President George W. Bush had been open to having Obama take part in the summit on Friday and Saturday of leaders of the G20, which includes top industrial and developing economies such as France, Great Britain, Italy, China, Brazil and India.
But neither Obama nor his aides will attend.
"He's very interested and thought it was very good to have the meeting. But in a phrase you'll hear in exceedingly large numbers of times between now and the 20th of January, there's only one president at a time," senior Obama aide Robert Gibbs told reporters on Monday.
Bush has put Dan Price, a White House expert on international economics, in charge of briefing Obama and his team. "We are discussing the summit with representatives of President-elect Obama, and are seeking their input and views," said White House spokesman Tony Fratto.
Even if Obama had wanted to attend the summit, experts said there would not have been time to prepare for it.
Obama, who made history a week ago as the first black U.S. president-elect, takes over from Bush on Jan. 20. He has yet to select his Treasury secretary or any other members of his economic team.
"There is so much careful choreography that goes into these events," said Simon Johnson, former chief economist at the International Monetary Fund who is now with Peterson Institute for International Economics think tank. "The preparations can take weeks, if not months," Johnson said.
Reginald Dale, a scholar at the Center for Strategic and International Studies, also thought Obama's approach was sensible.
"I think he wants to have a free hand after the inauguration," Dale said. "If he gets too closely associated with the summit, he might find himself associated with views with which he might not necessarily agree."
A Democrat, Obama sharply criticized Bush's economic policies during the campaign and said they had set the stage for the financial crisis.
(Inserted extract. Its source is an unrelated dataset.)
{"compound": "monoclinic Hf4PdCd (1 0 0)", "space_group": "C2/m", "system": "t_film = 17.8 Å", "method": "r²SCAN", "work function [eV]": 3.99}
{"compound": "monoclinic Cu3Al4 (1 0 0)", "space_group": "C2/m", "system": "t_film = 4.4 Å", "method": "PBE+D3", "D(E) averaged from about 0.2 eV below to about 0.2 eV above E_F [states/eV per atom]": 0.356}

But he also consulted closely behind the scenes with Bush's Treasury Secretary, Henry Paulson, and supported the $700 billion bailout the Republican administration pushed through Congress.
Both Obama and Bush, who met at the White House on Monday, have emphasized a cooperative spirit during the transition.
Obama's advisers see it as in their interests to avoid overt criticism that might worsen a financial crisis he is set to inherit.